A Manulife Bank survey by Ipsos found that 80 per cent of 2,001 respondents feel Canada is in an affordability crisis.
Around 47 per cent said they could not meet the expectations if unexpected expenses arose due to affordability concerns.
The survey— conducted online between April 14 and April 20, 2022 — is accurate to within plus or minus 2.5 percentage points, with adults between the age range of 20 and 69 earning at least $40,000 a year.
The survey found that while many Canadians don’t know the workings of inflation and interest prices, they feel the rise from these two factors is driving them towards the financial cliff.
Around 22 per cent of those in debt expect rising interest rates to impact their debt situation significantly.
Nearly 18 per cent said they can no longer afford their own home and may be forced to sell it if the current situation lingers further.
Housing markets expert Vik Singh, an assistant professor of Global Management Studies at Toronto Metropolitan University, agreed with the assessment.
He said affordability depends upon the place where one lives. In the Greater Toronto Area, houses are becoming expensive as the housing supply is far less than the demand.
Furthermore, Singh said those who want to enter the housing market could not as they have difficulty managing their daily expenses.
Rising interest rates are another factor affecting mortgage rates for people with mortgage issues. According to the survey, 22 per cent who have a mortgage expect rising interest rates to impact their mortgage situation significantly.
Singh said another factor affecting affordability is wage stagnation.
“Wages have increased in Canada, but they haven’t increased at the same rate of inflation,” he said.
The survey also revealed that fewer than half of Canadians are prepared for rising interest rates (46 per cent), inflation (42 per cent), and housing prices (40 per cent).

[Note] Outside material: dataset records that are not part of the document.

Computed values

Q: What does HSE06-D3(BJ)//r2SCAN+rVV10 give for the reaction La(C2H5)* + F* + C2H6(g) → La(C2H5)2* + HF(g) at a top La atom (originally bonded to 9 F) on LaF$_3$(0001) (cell area 1.33 nm²) (remark: not checked against measurements; a state may be metastable)?
A: The ΔE of ligand uptake is 2.95 eV.

Q: What does r2SCAN+rVV10 + SOC give for substitutional defect Ru_W in an unsupported 2H-WSe$_2$ sheet one monolayer thick (remark: such values missed their lab check)?
A: The (0/−) charge transition level above the VBM is 1.37 eV, the (0/−) charge transition level below the CBM is 0.04 eV and the absolute (0/-1) transition level (vacuum level = 0) is -3.72 eV.

Q: What does r2SCAN-D4//PBE0-D3(BJ) give for the gas-phase reaction [Y(NHMe)3]2 → 2 Y(NHMe)3 (remark: not checked against measurements)?
A: The ΔH_298K of dissociation is 241.9 kJ/mol.

Task: estimate the optB88-vdW//rev-vdW-DF2 result for SiF$_2$N(CH$_3$)$_2$ on Ni/Si-terminated NiSi(111) (remark: the same calculation in rev-vdW-DF2 missed its lab check).
Answer: formation energy referenced to gas-phase CH$_4$, NH$_3$, SiH$_4$, HF and H$_2$ -2.92 eV

Q: What does r2SCAN ΔSCF on r2SCAN+rVV10 geometries give for a C atom (bonded to 3 H and C) of gaseous ethylmethylamine (HNEtMe) (molecule in vacuo)?
A: The E$_B$(C 1s) (E$_{vac}$ = 0, calibrated to one experimental line) is 290.59 eV, the ΔE$_B$(C 1s) relative to C bound to 4 H in CH$_4$(g) is -0.25 eV, the C 1s BE shift, initial-state part (reference: C bonded to 4 H in gas-phase CH$_4$) is 0.23 eV and the final-state term of ΔBE(C 1s) vs. gas-phase CH$_4$ (reference C bonded to 4 H) is -0.48 eV.

Q: What does ωB97M-V//ωB97X-D3(BJ) give for the gas-phase dissociation HfCl(OMe)3⁻ → Hf(OMe)3⁻ + Cl (remark: not checked against measurements; the ion is at best metastable; a dipole-bound anion wouldn't show in this basis)?
A: The 0 K dissociation energy is 4.83 eV.

Task: estimate the CCSD(T)//ωB97X-D3(BJ) result for the gas-phase dissociation COF2 → FCO + F (remark: not checked against measurements).
Answer: bond strength (BDE, 0 K) 5.18 eV

Task: estimate the RPBE//rev-vdW-DF2 result for the Ti(CH$_3$)Cl$_3$* + SiI$_3$* → Ti(CH$_3$)Cl$_2$* + SiClI$_3$* step on the (111) surface of C54-phase TiSi$_2$ with Si termination (remark: this method puts whole depositions too far uphill; a pose that displaces a surface atom is lower).
Answer: ΔE$_{rxn}$ (species adsorbed separately) 1.22 eV

Q: What does scalar-relativistic MP2 give for the I + Cs system (two neutral atoms in free space) (lowest-energy state found, zero impact parameter, as a function of c.m. collision energy) (remark: not checked against measurements)?
A: The distance of closest approach at 1 eV is 2.368 angstrom, the distance of closest approach at 3 eV is 2.262 angstrom, the distance of closest approach at 10 eV is 2.035 angstrom, the distance of closest approach at 30 eV is 1.726 angstrom, the distance of closest approach at 100 eV is 1.354 angstrom and the distance of closest approach at 300 eV is 1.041 angstrom.

Task: estimate the HSE06 on r2SCAN geometries result for an O atom (bonded to 3 In and 1 Zn; 2.90 Å from the defect) at an O vacancy (charge 0; the missing O was bonded to 2 In and 1 Ga; nearest metals In at 1.5 Å, Ga at 1.9 Å, Zn at 3.0 Å, In at 3.1 Å and Ga at 3.4 Å) in InGaZnO$_4$ (amorphous, low density, 4.75 g/cm³) (remark: such values missed their lab check; a learned potential made the glass; includes a lasting rearrangement of the glass; the sign means little, as η is near 1).
Answer: ¹⁷O QCC (C_Q) 2.51 MHz

Task: estimate the rev-vdW-DF2//r2SCAN+rVV10 result for the removal of one surface atom as SiCl2(g) on initially bare Si(100), with buckled dimers (p(2×2)), after adsorbing 6.8 HCl per nm² (1.18 nm² cell) (remark: not checked against measurements; a rebuilt layer, which a real surface needn't reach; an upper bound).
Answer: removal energy at the easiest site found, with any ligands taken from the surface 1.62 eV

Q: What does r2SCAN ΔSCF on r2SCAN+rVV10 geometries give for a Si atom (bonded to 3 H, and to 2 Cu of the surface) of intact adsorbed Si2H6 on uncovered (111) face of copper (surface coverage 1.14 nm⁻²) (remark: not checked against measurements; partly dissociated, with a bond stretched by over 18%; at best metastable, as a reacted form is lower)?
A: The Si 2p3/2 core-level shift relative to Si bonded to 3 H and one Si in gas-phase Si$_2$H$_6$ after adding the work function of the adsorbate-free surface is -1.93 eV, the silicon 2p3/2 binding energy shift excluding final-state relaxation (measured from Si with 3 H and one Si as bonded neighbours in Si$_2$H$_6$ vapour, aligned to the vacuum level by adding the adsorbate-free work function) is 1.11 eV and the final-state relaxation component of the Si 2p3/2 chemical shift referenced to Si bonded to 3 H and Si in the free Si$_2$H$_6$ molecule after adding the work function of the surface without the adsorbate is -3.04 eV.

Manulife Bank’s vice president of sales, Lysa Fitzgerald, said Canadians could gain confidence and control of their financial lives by understanding the impact of interest rates and inflation on their finances.
“It’s imperative Canadians use resources available to them to talk to certified professionals and find ways to try and become more financially flexible,” she said.
Financial markets expert Laurence Booth, the CIT Chair in Structured Finance at Rotman School of Business at the University of Toronto, said the federal government should be increasing the Goods and Service Tax to seven per cent from five per cent, affecting everyone rather than just specific groups through credit markets.
Regarding making housing affordable, Singh said the provincial government should focus more on building houses and making the real estate bidding process more transparent.